According to Buendia, the movement wasn’t designed to be believable at all. However, as with most movements with conspiracy origins, there’s a diehard follower base.

“I feel like Birds Aren’t Real doesn’t take itself as seriously and it’s because it’s a pretty crazy statement to me,” Buendia says. “But I think that behind all the silly ones, there’s definitely a very real cult following … I would not be surprised if there was an actual group that thought birds still aren’t real and the government is watching us.”

Though the idea that birds aren’t real may seem unbelievable,  Toteda believes the roots of the movement might be more significant.


“Every day, it seems like this science-fiction meme edges a little closer to reality.”

Andrew Toteda, senior


“I think that at a deeper level, a lot of younger Americans are jaded by former and current government policies surrounding privacy,” Toteda says, referencing the USA PATRIOT Act, a reaction to 9/11 which gave the government more surveillance power and the ability to collect citizen information if necessary.

“I think the part that makes the Birds Aren’t Real thing funny to many young people is that I don’t think anyone would be surprised if it turned out the CIA was actually experimenting with bird-like surveillance drones,” Toteda says.

Today, according to the Pew Research Center, three-quarters of Americans say that their fellow citizens’ trust in the federal government has been steadily decreasing.

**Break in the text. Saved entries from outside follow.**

Relaxed structures: Fe2Pt3Pd7

Shear strain was applied to Fe2Pt3Pd7 between [010] and [100]. The strain is the decrease of the right angle between them, in hundredths of a radian. Indices refer to the conventional cell of the ordered crystal (C2/m). On the cubic axes of the simpler crystal in which Fe and Pd aren't told apart, [010] is of the type <110> and [100] is of the type <211>. Only the atoms relaxed in the strained cells.

Fe2Pt3Pd7 (C2/m), spin-polarized, relaxed in PBEsol:
{"group": "C2/m", "cell": {"a": 9.442, "b": 5.448, "c": 6.663, "beta": 90.04}, "sites": [["Fe", "4i", 0.1674, 0, 0.3379], ["Pd", "2b", 0, 0.5, 0], ["Pd", "4e", 0.25, 0.25, 0], ["Pd", "8j", 0.0833, 0.2475, 0.6632], ["Pt", "2a", 0, 0, 0], ["Pt", "4i", 0.1691, 0.5, 0.3381]]}

Fe2Pt3Pd7 (C2/m), spin-polarized, relaxed in HSE12s:
{"group": "C2/m", "cell": {"a": 9.556, "b": 5.491, "c": 6.719, "beta": 90.98}, "sites": [["Fe", "4i", 0.1678, 0, 0.3395], ["Pd", "2b", 0, 0.5, 0], ["Pd", "4e", 0.25, 0.25, 0], ["Pd", "8j", 0.0821, 0.2483, 0.6652], ["Pt", "2a", 0, 0, 0], ["Pt", "4i", 0.1697, 0.5, 0.3411]]}

Fe2Pt3Pd7 (C2/m), +1.8% shear strain between [010] and [100], spin-polarized, relaxed in PBEsol:
{"group": "P-1", "cell": {"a": 5.408, "b": 5.448, "c": 6.663, "alpha": 90.0, "beta": 90.04, "gamma": 119.21}, "sites": [["Fe", "2i", 0.3348, 0.1676, 0.3378], ["Pd", "1c", 0, 0.5, 0], ["Pd", "1d", 0.5, 0, 0], ["Pd", "1e", 0.5, 0.5, 0], ["Pd", "2i", 0.1662, 0.331, 0.6629], ["Pd", "2i", 0.1672, 0.8366, 0.6635], ["Pt", "1a", 0, 0, 0], ["Pt", "2i", 0.3383, 0.6691, 0.3381]]}

Fe2Pt3Pd7 (C2/m), +1.8% shear strain between [010] and [100], spin-polarized, relaxed in HSE06:
{"group": "P-1", "cell": {"a": 5.464, "b": 5.49, "c": 6.72, "alpha": 90.01, "beta": 90.62, "gamma": 119.12}, "sites": [["Fe", "2i", 0.3355, 0.168, 0.3398], ["Pd", "1c", 0, 0.5, 0], ["Pd", "1d", 0.5, 0, 0], ["Pd", "1e", 0.5, 0.5, 0], ["Pd", "2i", 0.1645, 0.3304, 0.6637], ["Pd", "2i", 0.1658, 0.8354, 0.6649], ["Pt", "1a", 0, 0, 0], ["Pt", "2i", 0.3391, 0.6696, 0.3399]]}

Fe2Pt3Pd7 (C2/m), +1.8% shear strain between [010] and [100], spin-polarized, relaxed in HSE12s:
{"group": "P-1", "cell": {"a": 5.468, "b": 5.492, "c": 6.719, "alpha": 90.01, "beta": 90.88, "gamma": 119.11}, "sites": [["Fe", "2i", 0.3356, 0.1681, 0.3394], ["Pd", "1c", 0, 0.5, 0], ["Pd", "1d", 0.5, 0, 0], ["Pd", "1e", 0.5, 0.5, 0], ["Pd", "2i", 0.1636, 0.3303, 0.6647], ["Pd", "2i", 0.1648, 0.8344, 0.6656], ["Pt", "1a", 0, 0, 0], ["Pt", "2i", 0.3396, 0.6699, 0.3411]]}

Fe2Pt3Pd7 (C2/m), +3.6% shear strain between [010] and [100], spin-polarized, relaxed in PBEsol:
{"group": "P-1", "cell": {"a": 5.366, "b": 5.449, "c": 6.663, "alpha": 90.0, "beta": 90.04, "gamma": 118.43}, "sites": [["Fe", "2i", 0.3348, 0.1678, 0.3378], ["Pd", "1c", 0, 0.5, 0], ["Pd", "1d", 0.5, 0, 0], ["Pd", "1e", 0.5, 0.5, 0], ["Pd", "2i", 0.1657, 0.3313, 0.6626], ["Pd", "2i", 0.1677, 0.8373, 0.6637], ["Pt", "1a", 0, 0, 0], ["Pt", "2i", 0.3384, 0.6691, 0.3381]]}

Fe2Pt3Pd7 (C2/m), +3.6% shear strain between [010] and [100], spin-polarized, relaxed in HSE06:
{"group": "P-1", "cell": {"a": 5.422, "b": 5.49, "c": 6.72, "alpha": 90.01, "beta": 90.63, "gamma": 118.34}, "sites": [["Fe", "2i", 0.3355, 0.1683, 0.3398], ["Pd", "1c", 0, 0.5, 0], ["Pd", "1d", 0.5, 0, 0], ["Pd", "1e", 0.5, 0.5, 0], ["Pd", "2i", 0.1638, 0.3303, 0.6632], ["Pd", "2i", 0.1664, 0.8359, 0.6654], ["Pt", "1a", 0, 0, 0], ["Pt", "2i", 0.3393, 0.6697, 0.3399]]}

Fe2Pt3Pd7 (C2/m), +3.6% shear strain between [010] and [100], spin-polarized, relaxed in HSE12s:
{"group": "P-1", "cell": {"a": 5.425, "b": 5.492, "c": 6.719, "alpha": 90.02, "beta": 90.88, "gamma": 118.32}, "sites": [["Fe", "2i", 0.3356, 0.1683, 0.3394], ["Pd", "1c", 0, 0.5, 0], ["Pd", "1d", 0.5, 0, 0], ["Pd", "1e", 0.5, 0.5, 0], ["Pd", "2i", 0.1629, 0.3302, 0.6641], ["Pd", "2i", 0.1654, 0.8349, 0.6661], ["Pt", "1a", 0, 0, 0], ["Pt", "2i", 0.3398, 0.6701, 0.341]]}

Fe2Pt3Pd7 (C2/m), +5.4% shear strain between [010] and [100], spin-polarized, relaxed in PBEsol:
{"group": "P-1", "cell": {"a": 5.324, "b": 5.45, "c": 6.663, "alpha": 90.0, "beta": 90.04, "gamma": 117.64}, "sites": [["Fe", "2i", 0.3348, 0.168, 0.3376], ["Pd", "1c", 0, 0.5, 0], ["Pd", "1d", 0.5, 0, 0], ["Pd", "1e", 0.5, 0.5, 0], ["Pd", "2i", 0.1653, 0.3316, 0.6623], ["Pd", "2i", 0.1682, 0.8381, 0.6639], ["Pt", "1a", 0, 0, 0], ["Pt", "2i", 0.3385, 0.6691, 0.3381]]}

Fe2Pt3Pd7 (C2/m), +5.4% shear strain between [010] and [100], spin-polarized, relaxed in HSE06:
{"group": "P-1", "cell": {"a": 5.379, "b": 5.492, "c": 6.72, "alpha": 90.02, "beta": 90.63, "gamma": 117.55}, "sites": [["Fe", "2i", 0.3354, 0.1684, 0.3398], ["Pd", "1c", 0, 0.5, 0], ["Pd", "1d", 0.5, 0, 0], ["Pd", "1e", 0.5, 0.5, 0], ["Pd", "2i", 0.1631, 0.3304, 0.6627], ["Pd", "2i", 0.167, 0.8364, 0.6659], ["Pt", "1a", 0, 0, 0], ["Pt", "2i", 0.3396, 0.6698, 0.3398]]}

Fe2Pt3Pd7 (C2/m), +5.4% shear strain between [010] and [100], spin-polarized, relaxed in HSE12s:
{"group": "P-1", "cell": {"a": 5.383, "b": 5.493, "c": 6.719, "alpha": 90.03, "beta": 90.88, "gamma": 117.54}, "sites": [["Fe", "2i", 0.3355, 0.1684, 0.3394], ["Pd", "1c", 0, 0.5, 0], ["Pd", "1d", 0.5, 0, 0], ["Pd", "1e", 0.5, 0.5, 0], ["Pd", "2i", 0.1622, 0.3301, 0.6633], ["Pd", "2i", 0.1661, 0.8353, 0.6666], ["Pt", "1a", 0, 0, 0], ["Pt", "2i", 0.3402, 0.6703, 0.3408]]}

With a heightened mistrust of the government, especially in the digital age, it’s not hard at all to believe that there might be a morsel of truth to this wild conspiracy.

“The idea that birds are just robotic spy drones is absurd,” Toteda says. “But what makes it funny, and for some, even a bit scary, is that every day it seems like this science-fiction meme edges a little closer to reality.”